Wednesday, July 28, 2010

Massachusetts State Statute to Mandate Election of President By Popular Vote

The Massachusetts legislature has passed a “National Popular Vote” bill and sent it to the Governor.  The law, a part of an “Agreement Among The States To Elect The President By National Popular Vote,”  seeks to vitiate the Electoral College or at least dramatically change the way it operates.

The law provides in part:

Prior to the time set by law for the meeting and voting by the presidential electors, the chief election official of each member state shall determine the number of votes for each presidential slate in each State of the United States and in the District of Columbia in which votes have been cast in a statewide popular election and shall add such votes together to produce a “national popular vote total” for each presidential slate.
The chief election official of each member state shall designate the presidential slate with the largest national popular vote total as the “national popular vote winner.”
The presidential elector certifying official of each member state shall certify the appointment in that official’s own state of the elector slate nominated in that state in association with the national popular vote winner.

800px-Proposed_Electoral_College_2012.svg Massachusetts is the sixth state (after Maryland, New Jersey, Illinois, Hawai’i and Washington) to pass the law, which will only become effective when “states cumulatively possessing a majority of the electoral votes have enacted this agreement in substantially the same form and the enactments by such states have taken effect in each state.”

The National Popular Vote organization contents that 1,777 state legislators have endorsed the Interstate Agreement.  The organization also contends the law is constitutional in its  discussion memo.

The organization also contends the state compact is well within the ambit of Article II section 1 clause 2 : “Each State shall appoint, in such Manner as the Legislature thereof may direct, a Number of Electors, equal to the whole Number of Senators and Representatives to which the State may be entitled in the Congress: but no Senator or Representative, or Person holding an Office of Trust or Profit under the United States, shall be appointed an Elector."    In brief, if the Legislature directs that the state electors cast their votes for whoever won the popular, then that would meet the constitutional requirement.

Subsequent constitutional amendments regarding presidential elections - - - Twelfth Amendment,Twentieth Amendment (regarding term to start in January),  Twenty-third Amendment (including the District of Columbia within the Electoral College - - - do not alter this state power.   

Congressional attempts to abolish the electoral college by constitutional amendment have not gained traction.
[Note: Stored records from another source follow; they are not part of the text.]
{"compound": "a-InGaZnO4 (cooling rate 270 K/ps)", "system": "Zn atom (bonded to 4 O; to 5 O without the defect; 2.31 Å from the defect) at an O vacancy holding one H (charge +1; as H on metal; the missing O was bonded to 1 In and 3 Zn; nearest metals Zn at 1.9 Å, Zn at 1.9 Å, Zn at 2.3 Å, In at 2.4 Å and Ga at 3.6 Å)", "method": "LAK on r²SCAN geometries", "remark": "such values missed their lab check; a learned potential made the glass", "zinc-67 quadrupolar coupling C_Q [MHz]": 32.5}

Within DFT-LDA, rhombohedral COS [R3m] (at 3 GPa) is found to have a computed band gap of 4.00 eV.
tetragonal Mg2ScCu3 [P4/mmm] was studied in SG4, where its computed band gap equals 0.00 eV.
Within r2SCANh, orthorhombic LiFeF4 [Cmmm] is found to have a computed band gap of 3.72 eV.
Within PBEsol+SOC, monoclinic NiWS4 [P2/c] is found to have a computed band gap of 0.00 eV.
Within hybrid DFT (HSE06), tetragonal Mg2HfZr3In6 [I4mm] (at 3 GPa) is found to have a computed band gap of 0.00 eV.
orthorhombic NbW [Cmmm] (at 10 GPa) was studied in DFT-LDA, where its computed band gap equals 0.00 eV.
Within DFT (PBEsol), TiAg [P-3m1] (2 + 2 superlattice) is found to have a computed band gap of 0.00 eV.
Within TM, rutile NbO2 [P42/mnm] (on the lattice of MoO2) is found to have a computed band gap of 0.00 eV. Measurements on unstrained NbO2 (I41/a) find a band gap of 0.88 eV.
Within hybrid DFT (HSE06), tetragonal BeHgZn2S4 [I-42m] is found to have a computed band gap of 2.81 eV.
monoclinic Zr2AlN [C2/m] was studied in r2SCAN+D3(BJ)-ATM+SOC, where its computed band gap equals 0.00 eV.
Within N12-SX, CaAl2P2 [R-3m] (on the lattice of CaAl2As2) is found to have a computed band gap of 0.73 eV.
rhombohedral Fr4ZnAsP [R3m] was studied in DSH, where its computed band gap equals 1.39 eV.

Computed values

PdSi64 [P-43m] / r2SCAN / net moment: 0.00 μB/atom
Cd3Au4Ta3 [P4/mmm] / PBEsol / net moment: 0.00 μB/atom
Be4GeSi [Cmmm] / SCAN / net moment: 0.00 μB/atom
FeSi2O5 [Cccm] / r2SCAN+U / net moment: 0.00 μB/atom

First-principles data

Compound	Case	Method	Remark	⁶⁷Zn quadrupolar coupling constant C_Q [MHz]
am-InGaZnO₄	Zn atom (bonded to 4 O; 3.88 Å from the defect) at interstitial H (charge -1; as H on metal; nearest metals Zn at 1.7 Å, In at 1.9 Å, Zn at 2.6 Å, Zn at 3.4 Å and Ga at 3.4 Å)	HSE06 on r2SCAN geometries	such values missed their lab check; a learned potential made the glass; usually not the lowest form at this charge	-9.8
First-principles data

Within PBEsol on r2SCAN+rVV10 geometries, a freestanding (100)-oriented cubic fluorite CeO₂ (Fm-3m) film 6 cation layers thick (double-sided H₂O adsorption, 4 per side per 29 Å² cell) (remark: not checked against measurements) is found to have an energy relative to the bulk cubic (fluorite, Fm-3m) phase and free H2O at 0 K of -251.4 meV per cation.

When TiNbCu4Al2 [P4/mmm] (biaxial ε_∥ = -1%, (001) plane) is calculated with r2SCAN, the density of states within about 0.4 eV of the Fermi level is 0.486 states/eV per atom, the spin polarisation near the Fermi level is 2.95 %, the largest spin moment on one atom is 0.732 μB and the mean in-plane stress, positive in tension is -1.695 GPa.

According to HSE06 hybrid DFT, orthorhombic Cs$_2$Pd$_3$(P$_2$O$_7$)$_2$ (Cmc2$_1$, orthorhombic) has a computed E$_{gap}$ of 3.59 eV. At the HSE06 hybrid DFT level, monoclinic Na$_5$AgCl$_6$ (C2/m, monoclinic) shows a computed E$_{gap}$ of 4.85 eV. At the HSE06 hybrid DFT level, monoclinic ZnV$_2$Cl$_6$ (C2/m, monoclinic) shows a computed E$_{gap}$ of 3.92 eV. At the HSE06 hybrid DFT level, monoclinic Nb$_2$OF$_8$ (P2/c, monoclinic) shows a computed E$_{gap}$ of 6.38 eV. According to r2SCAN+rVV10, monoclinic C$_8$H$_{16}$CuF$_6$N$_4$O$_4$ (C2/c, monoclinic) has a computed E$_{gap}$ of 1.85 eV. According to HSE06 hybrid DFT, trigonal BaInAs (P3m1, trigonal) has a computed E$_{gap}$ of 0.76 eV. At the r2SCAN meta-GGA level, hexagonal BaZnBe$_2$O$_4$ (P$\bar{6}$2c, hexagonal) shows a computed E$_{gap}$ of 3.27 eV. At the HSE06 hybrid DFT level, rhombohedral PuIClF (R3m, rhombohedral) shows a computed E$_{gap}$ of 2.67 eV. At the HSE06 hybrid DFT level, rhombohedral Sc$_2$CO (R$\bar{3}$m, rhombohedral) shows a computed E$_{gap}$ of 0.39 eV. Experiment gives Cd0.75Zn0.25O (alloy, Fm-3m) an optical gap of 2.8 eV. At the HSE06 hybrid DFT level, orthorhombic ordered Cd$_{0.75}$Zn$_{0.25}$O (Pmn2$_1$, orthorhombic) shows a computed E$_{gap}$ of 1.30 eV. According to r2SCAN+rVV10, CuPtS4 (C2/c) has a computed E$_{gap}$ of 0.00 eV. According to r2SCAN meta-GGA, tetragonal GaNbO$_4$ (I4$_1$md, tetragonal) has a computed E$_{gap}$ of 2.38 eV. According to HSE06 hybrid DFT, RbSe2IO8 (C2/m) has a computed E$_{gap}$ of 3.58 eV. At the HSE06 hybrid DFT level, triclinic RbPBr$_3$ (P$\bar{1}$, triclinic) shows a computed E$_{gap}$ of 3.26 eV. At the r2SCAN+U level, trigonal CsMgUBr$_6$ (P$\bar{3}$1c, trigonal) shows a computed E$_{gap}$ of 2.51 eV. At the HSE06 hybrid DFT level, Sc4GeTe3 (I4/mmm) shows a computed E$_{gap}$ of 0.00 eV. At the HSE06 hybrid DFT level, trigonal Cs$_3$Ag$_2$BaCl$_9$ (P$\bar{3}$m1, trigonal) shows a computed E$_{gap}$ of 0.00 eV. At the HSE06 hybrid DFT level, orthorhombic KTl$_2$AuO$_2$ (Pnnm, orthorhombic) shows a computed E$_{gap}$ of 0.97 eV. At the r2SCAN meta-GGA level, tetragonal HfPd$_5$Ge (P4/mmm, tetragonal) shows a computed E$_{gap}$ of 0.00 eV. At the r2SCAN meta-GGA level, monoclinic PdAgAu (C2/m, monoclinic) shows a computed E$_{gap}$ of 0.00 eV. At the HSE06 hybrid DFT level, Cs2YNpSe4 (P2/m) shows a computed E$_{gap}$ of 1.60 eV. According to HSE06 hybrid DFT, SrAuO2 (Pmma) has a computed E$_{gap}$ of 0.00 eV. At the GW (G₀W₀@r2SCAN) level, fergusonite NdNbO$_4$ (remark: 4f levels left out) shows a computed E$_{gap}$ of 5.84 eV. According to r2SCAN meta-GGA, orthorhombic Ca$_3$Rh$_3$Si$_2$ (Pnma, orthorhombic) has a computed E$_{gap}$ of 0.00 eV. At the r2SCAN meta-GGA level, cubic Dy$_3$InC (Pm$\bar{3}$m, cubic) (remark: 4f levels left out) shows a computed E$_{gap}$ of 0.00 eV. According to HSE06 hybrid DFT, orthorhombic CaAg$_2$TeS$_4$ (Imma, orthorhombic) has a computed E$_{gap}$ of 0.29 eV. At the HSE06 hybrid DFT level, tetragonal Sc$_2$WO$_6$ (P4$_2$/mnm, tetragonal) shows a computed E$_{gap}$ of 3.95 eV. According to HSE06 hybrid DFT, orthorhombic CaScGaS$_4$ (Imma, orthorhombic) has a computed E$_{gap}$ of 1.05 eV. At the r2SCAN meta-GGA level, tetragonal CaCuIn$_5$ (P4/mmm, tetragonal) shows a computed E$_{gap}$ of 0.00 eV. At the HSE06 hybrid DFT level, AuV3O9 (C2/c) shows a computed E$_{gap}$ of 2.93 eV. At the HSE06 hybrid DFT level, tetragonal In$_2$TeO$_6$ (P4$_2$/mnm, tetragonal) shows a computed E$_{gap}$ of 2.45 eV. At the r2SCAN meta-GGA level, orthorhombic Ti$_6$NbRh$_5$ (Immm, orthorhombic) shows a computed E$_{gap}$ of 0.00 eV.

[SEE COMMENTS FOR FURTHER DISCUSSIONS OF CONGRESSIONAL ROLE].

RR

[image: 2012 electoral college map via]

http://lawprofessors.typepad.com/conlaw/2010/07/massachusetts-state-statute-to-mandate-election-of-president-by-popular-vote.html

Elections and Voting, Federalism | Permalink

TrackBack URL for this entry:

http://www.typepad.com/services/trackback/6a00d8341bfae553ef0133f2a272ab970b

Listed below are links to weblogs that reference Massachusetts State Statute to Mandate Election of President By Popular Vote :

Comments

The problem, I think, is that the states entering into this agreement will need the consent of Congress (under Art. I, sect. 10, para. 3: "No state shall, without the consent of Congress, ... enter into any agreement or compact with another state...."), and the mathematics of it suggest that, while a majority of the House may approve, a majority of the Senate will not, as the least populous states (with, of course, the same representation in the Senate as the most populous) have little incentive to lose the disproportionate influence the present Electoral College system gives them.
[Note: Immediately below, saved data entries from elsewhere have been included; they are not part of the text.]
First-principles data

Crystal, Space group, Method, Result
HfZrTiAg, "P4mm, tetragonal", r²SCAN, Im ε_inter at ħω = 3 eV 12; Im ε_inter at ħω = 5 eV 7.4
W₂Cr₃Fe, "R3̄m, rhombohedral", r²SCAN, Im ε_inter at ħω = 3 eV 24; Im ε_inter at ħω = 5 eV 19
TaAlGe, "C2/c, monoclinic", r²SCAN, Im ε_inter at ħω = 3 eV 14; Im ε_inter at ħω = 5 eV 18
CoPd₂Ag, "R3̄m, rhombohedral", r²SCAN, Im ε_inter at ħω = 3 eV 13; Im ε_inter at ħω = 5 eV 4.4
Ni₃Zn₂Ge, "Cmmm, orthorhombic", r²SCAN, Im ε_inter at ħω = 3 eV 6.8; Im ε_inter at ħω = 5 eV 11
TaAu₂Zn, "P4/mmm, tetragonal", r²SCAN, Im ε_inter at ħω = 3 eV 12; Im ε_inter at ħω = 5 eV 11
BaSrPtAu, "P3m1, trigonal", r²SCAN, Im ε_inter at ħω = 0.5 eV 10; Im ε_inter at ħω = 0.75 eV 21; Im ε_inter at ħω = 1 eV 14; Im ε_inter at ħω = 1.25 eV 12; Im ε_inter at ħω = 1.5 eV 11; Im ε_inter at ħω = 2 eV 7.1
Sr₂Sc₂Sb₂S, "I4/mmm, tetragonal", r²SCAN+rVV10, Im ε_inter at ħω = 0.5 eV 22; Im ε_inter at ħω = 0.75 eV 10; Im ε_inter at ħω = 1 eV 5.8; Im ε_inter at ħω = 1.25 eV 3.6; Im ε_inter at ħω = 1.5 eV 3.4; Im ε_inter at ħω = 2 eV 7.1
TiNbAlC, P63mc, r²SCAN, Im ε_inter at ħω = 3 eV 17; Im ε_inter at ħω = 5 eV 17
Ta₄WMn₅, "P4/mmm, tetragonal", r²SCAN, Im ε_inter at ħω = 0.5 eV 19; Im ε_inter at ħω = 0.75 eV 12; Im ε_inter at ħω = 1 eV 17; Im ε_inter at ħω = 1.25 eV 23; Im ε_inter at ħω = 1.5 eV 28; Im ε_inter at ħω = 2 eV 38
BaAg₂GaAl, "Imm2, orthorhombic", r²SCAN, Im ε_inter at ħω = 3 eV 7.5; Im ε_inter at ħω = 5 eV 4.8
LaMgCu₂Si₂, "P3̄m1, trigonal", r²SCAN, Im ε_inter at ħω = 0.5 eV 38; Im ε_inter at ħω = 0.75 eV 25; Im ε_inter at ħω = 1 eV 19; Im ε_inter at ħω = 1.25 eV 18; Im ε_inter at ħω = 1.5 eV 17; Im ε_inter at ħω = 2 eV 14
La₂Ir₃GaAl₄, "P4̄m2, tetragonal", r²SCAN, Im ε_inter at ħω = 3 eV 13; Im ε_inter at ħω = 5 eV 7.6
SrNi₂P₄, "I4/mmm, tetragonal", r²SCAN, Im ε_inter at ħω = 0.5 eV 27; Im ε_inter at ħω = 0.75 eV 16; Im ε_inter at ħω = 1 eV 8.4; Im ε_inter at ħω = 1.25 eV 9.8; Im ε_inter at ħω = 1.5 eV 8.8; Im ε_inter at ħω = 2 eV 14
Sc₂InSn₂, "P4/mbm, tetragonal", r²SCAN, Im ε_inter at ħω = 3 eV 16; Im ε_inter at ħω = 5 eV 8.7
Sr₄Au₂N, "I4/mmm, tetragonal", r²SCAN, Im ε_inter at ħω = 3 eV 4.1; Im ε_inter at ħω = 5 eV 5.1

Posted by: Patrick Wiseman | Jul 28, 2010 9:43:44 AM

In 1893 and 1978 the Supreme Court said that this Compacts Clause can "not be read literally," meaning the consent of Congress is not needed. The 1893 ruling (Virginia v. Tennessee) said "it is evident that the prohibition is directed to the formation of any combination tending to the increase of political power in the states, which may encroach upon or interfere with the just supremacy of the United States." Since the power to allot electors however each state legislature decides is fully granted to the states and only the states, there is no encroachment on federal power.
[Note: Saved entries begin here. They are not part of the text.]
Calculated properties

| Crystal | Symmetry | Case | Theory | Remark | Volume per atom [Å3/atom] | experimental value |
|---|---|---|---|---|---|---|
| PbSn4Te5 | I4/mmm | - | r2SCAN | - | 32.9 | - |
| Hf3VCN3 | I4mm | - | PBE | doubtful | 11.3 | - |
| B2 thallium bromide | - | - | PET-MAD-S 1.6 (machine-learned potential) | - | 32.2 | volume 31.52 Å³/atom (diffraction) |
| NiCu2Al | #65 | - | PET-OMat-S (machine-learned potential) | - | 12.1 | - |
| cubic lead titanate | - | - | PBE+U | - | 12.7 | PbTiO3 (P4mm): volume 12.62 Å³/atom (298 K, diffraction) |
| GaSc2N3 | #139 | - | r2SCAN | - | 10.9 | - |
| ZrNbN2 | P4/mmm | - | PET-OMat-S (machine-learned potential) | - | 11.6 | - |
| MgGeO2 | Cmc21 | - | rev-vdW-DF2 | - | 12.0 | - |
| Ag4In2SnSb | #25 | at 4.5 gigapascals | PBE | - | 21.2 | - |
| Li16Ta2N8O | #148 | - | PBE | - | 9.7 | - |
| anatase titanium dioxide | - | +1.5% (001) biaxial strain | PBEsol | - | 11.4 | unstrained TiO2 (I41/amd): volume 11.36 Å³/atom (diffraction) |
| Si2CGe | #160 | - | GFN1-xTB (tight binding) | - | 16.6 | - |
| MgCd2ZnTe4 | Cm | +0.5% uniaxial strain along [001] | PBE | - | 34.1 | - |
| rutile hafnium oxide | #136 | - | PBE | - | 12.5 | HfO2 (P21/c): volume 11.53 Å³/atom (diffraction) |
| YSc2BN4 | #8 | at 6 gigapascals | PBEsol | - | 11.0 | - |
| Hf2ZrTi2O10 | R3m | - | PET-OMat-S (machine-learned potential) | - | 10.4 | - |
| LiCaN | #62 | +1% (001) biaxial strain | vdW-DF | - | 15.1 | - |
| HfZr2Nb2N5 | #160 | -0.5% [0001] uniaxial strain | MACE-MPA-0 (machine-learned potential) | - | 11.6 | - |
| HfZrCu | I4mm | - | PBE | - | 19.2 | - |
| YSc4InN6 | #8 | -3% [010] uniaxial strain | PET-OMAD-S+D3(BJ) (machine-learned potential) | - | 11.4 | - |
| CuZnO2 | #156 | - | revPBE | - | 12.4 | - |
| InGa4AlSb6 | Cm | - | PET-OMAD-S (machine-learned potential) | - | 29.6 | - |
| RbScHf2O6 | #38 | at 5 gigapascals | PBE | - | 13.7 | - |
| spinel MgRh2O4 | Fd-3m | -3% uniaxial strain along [001] | PET-OMat-S (machine-learned potential) | - | 11.4 | unstrained MgRh2O4 (Fd-3m): volume 11.08 Å³/atom (diffraction) |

Simulation summary

Zr6AlSe2 (space group Pnnm)
functional: r²SCAN
V/N: 21 Å^3/atom

orthorhombic Ga5PtV6 (space group Immm)
functional: r²SCAN
V/N: 14 Å^3/atom

orthorhombic AlNi3Ti2 (space group Cmmm)
functional: r²SCAN
V/N: 13 Å^3/atom

monoclinic Ga4Ni2Ca3 (space group C2/m)
functional: r²SCAN
V/N: 20 Å^3/atom

Pb2OsO5 (space group Immm)
functional: r²SCAN
V/N: 14 Å^3/atom

trigonal Hg7K2 (space group P-3m1)
functional: r²SCAN
V/N: 29 Å^3/atom

Y2VB6 (space group P6/mmm)
functional: r²SCAN
V/N: 11 Å^3/atom

rhombohedral TaHTeSe (space group R3m)
functional: r²SCAN+rVV10
V/N: 19 Å^3/atom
HSE run on ytterbium dibromide (YbBr₂) (space group Pnnm), (010) surface, d_slab = 10.2 Å (remark: 4f levels left out) finished: calculated bandgap energy = 5.60 eV
GGA-PBEsol run on BiPt₁₆Sb (space group C2/m) finished: avg. distance from Sb to its 12 NNs = 2.812 Å, avg. distance from Bi to its 12 NNs = 2.852 Å
HSE12s run on zinc carbodiimide (ZnCN₂) (space group C2) finished: calculated widest gap in the density of states around EF = 4.980 eV, calculated energy gap between occupied and unoccupied states = 4.980 eV; vs expt.: ZnCN2 (I-42d): band gap = 4.32 eV (indirect gap)
HISS run on GaInSe₂ (space group P4/mmm) (remark: doubtful) finished: energy of mixing ΔE_mix (reference states: InSe and GaSe, both in space group Fm3̄m) = 5.491 meV per atom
First-principles data

At the HSE06 on r²SCAN geometries level, an O atom (bonded to 3 In and 1 Zn at 1.94 to 2.25 Å) in amorphous InGaZnO4 (defect-free, quenched sample 3) (remark: such values missed their lab check; a learned potential made the glass) shows a ¹⁷O quadrupole coupling constant (C_Q) of -1.61 MHz.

Posted by: Alex | Jul 28, 2010 10:37:25 AM

In U.S. Steel Corp. v. Multistate Tax Comm'n (1973), the Court considered whether the compact in question "impairs the sovereign rights of nonmember States." The concerns underlying the Compact Clause are not simply related to the relationship between federal and State power, but also the power between compacting and non-compacting States. I've argued that there is a serious concern that non-compacting States, under the National Popular Vote, would effectively lose the political power of their electors. That is, compacting States' electoral votes are the only votes that mean anything, and non-compacting States' electoral votes are, effectively, wortheless; whereas, without the compact, all States' electoral votes have some kind of political worth.